As for bracket racers, I think we will see more and more guys staying at their local tracks and running for points and the local purse. The big money races are declining in attendance and tracks are countering that with letting racers enter their car two or three times to keep the events from going broke. Sure, some events are strong and that's great; those promoters are offering more than just a payout. In certain ways I feel the big-money bracket races have actually hurt the sport to some degree. Before you panic, hear me out.
Most racers dream of getting a big-money win and possibly a $5,000 or larger check. Reality is, after you get to a big-money final round you have usually spilt the money up and that $5,000 win is now maybe $3,000 or less if you started cutting it up in the semis.
Problem 1: With the fact that racers want to win a big-money race, keep in mind a lot of racers have increased their spending on their cars to make them faster, more consistent and more durable. A lot of racers have too much money in their car/engine and don't want to race it every week because it won't be "fresh" for the big-money race they want to go to.
Problem 2: If they are racing less to save parts, their skills diminish and the chance of a big-money win eludes them. Then the decision has to be made to either race more and incur the expenses to maintain the better equipment or simply race less and find other things to do on weekends. It is not a "blame game" to criticize someone for spending a lot of money with dreams of a big win, but the reality is that if a lot of racers do this then a lot of local tracks have fewer racers showing up.

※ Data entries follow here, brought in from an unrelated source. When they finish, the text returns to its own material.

O 10.465 5.88 2.414
In 2.881 11.55 2.414
Ga 5.955 12.464 2.405
Ga 7.925 2.196 2.458
Zn 4.324 1.885 2.557
O 6.284 1.418 2.713
O 4.62 7.433 2.756
O 1.298 12.881 2.764
O 12.203 9.571 2.973
O 1.689 7.771 3.286
O 4.272 0.057 3.393
O 6.202 4.542 3.545
O 3.618 3.185 3.784
O 0.386 4.749 3.784
Ga 3.411 8.314 3.827
O 3.51 10.146 3.798
Ga 12.737 0.072 3.871
O 8.757 2.943 3.926
O 7.265 8.819 3.868
Ga 10.633 2.816 3.996
O 6.772 12.02 4.013
In 1.623 3.025 4.232
Ga 10.631 6.1 4.176
In 8.324 10.67 4.187
Zn 0.65 6.607 4.352
O 11.309 1.219 4.518
Ga 4.8 4.167 4.705
O 11.807 7.366 4.831
Ga 11.703 9.497 4.759
In 5.594 0.634 4.922
O 12.124 11.583 4.925
O 1.019 1.181 4.988
O 10.963 4.375 4.991
In 7.711 4.277 5.147
O 9.045 6.37 5.139
O 9.889 9.448 5.089
Ga 7.58 7.599 5.154
O 5.941 2.875 5.549
O 3.372 8.195 5.686
O 6.693 6.081 5.817
Zn 3.314 10.249 5.77
Zn 10.688 12.852 5.895
O 4.067 5.144 6.089
O 1.86 11.526 6.126
Ga 2.147 0.389 6.16
O 8.835 11.484 6.21
O 1.548 3.603 6.291
In 12.609 4.475 6.341
O 0.848 6.328 6.32
O 12.722 9.44 6.313
O 3.952 0.54 6.422
O 9.396 1.194 6.695
Zn 2.752 6.7 6.672
O 7.67 8.598 6.729
O 4.978 10.619 6.707
O 6.344 0.461 6.829
Ga 0.143 11.202 6.77
Ga 9.204 9.694 6.879
O 8.775 4.111 6.984
Ga 5.452 5.821 7.16
In 12.342 7.589 7.151
In 9.33 6.237 7.275
Ga 9.974 2.706 7.427
O 11.829 2.771 7.393
Zn 5.896 9.139 7.434
O 11.728 12.219 7.464
In 5.51 2.415 7.56
O 10.258 8.138 7.63
Ga 5.052 12.204 7.596
O 11.384 5.653 7.659
In 8.161 12.866 7.736
O 1.318 0.711 7.836
Ga 2.435 3.929 7.859
O 5.25 7.364 8.067
O 6.039 4.429 8.151
O 2.723 5.681 8.423
Ga 0.094 1.94 8.521
O 3.683 2.697 8.463
O 9.2 10.337 8.67
O 0.982 10.97 8.668
Zn 10.689 11.714 8.919
O 7.002 1.983 8.973
O 3.846 12.027 9.035
O 6.598 12.041 8.954
O 1.115 3.398 9.094
Ga 2.039 12.441 9.061
In 7.722 3.976 9.246
O 12.732 8.204 9.161
O 9.715 3.06 9.279
Zn 10.719 4.776 9.336
O 8.928 5.781 9.329
O 5.932 9.461 9.518
O 9.316 12.914 9.585
In 10.329 8.625 9.722
Ga 5.433 7.733 9.883
Ga 0.288 9.87 9.94
O 12.226 1.467 10.13
Ga 2.945 5.949 10.238
In 7.746 10.396 10.25
O 11.413 10.384 10.259
Zn 4.761 10.888 10.287
O 1.989 0.61 10.496
In 6.518 0.625 10.488
In 3.256 2.428 10.502
Zn 12.726 6.796 10.523
O 3.665 7.636 10.465
O 8.508 8.478 10.648
In 10.146 1.515 10.689
O 11.906 4.975 10.731
Zn 0.562 4.019 10.939
O 4.043 4.587 10.867
O 6.331 6.598 10.981
Zn 8.33 6.643 11.16
O 4.75 1.229 11.337
O 7.111 4.024 11.303
O 1.374 6.002 11.255
O 1.437 9.561 11.327
O 11.276 7.711 11.409
Ga 0.417 0.728 11.453
O 6.436 11.59 11.5
O 12.904 11.917 11.548
Ga 5.604 5.062 11.712
O 7.978 1.427 11.796
O 1.823 2.997 11.856
Ga 2.999 8.726 11.87
Ga 11.136 11.34 11.901
O 4.326 9.997 11.97
O 9.118 10.808 12.217
O 10.507 0.095 12.314
O 10.131 2.946 12.337
Ga 8.295 3.245 12.495
Zn 10.994 4.763 12.48
O 9.196 5.594 12.607
Zn 1.177 11.004 12.725
Zn 3.885 0.305 12.751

Problem 3: Will the racer who felt he would be more competitive if he spent a ton of money on a new four-link dragster and a professionally built engine be so disappointed and financially strapped he just leaves the car in the trailer unless he has a shot at a $5,000 to win race? Will he decide to race it every week? Will he just lose interest and sell the car to recoup some of the money he spent? We are not debating whether this racer made the "smart decision," it is just an example of what I have seen happen a lot in the last few years.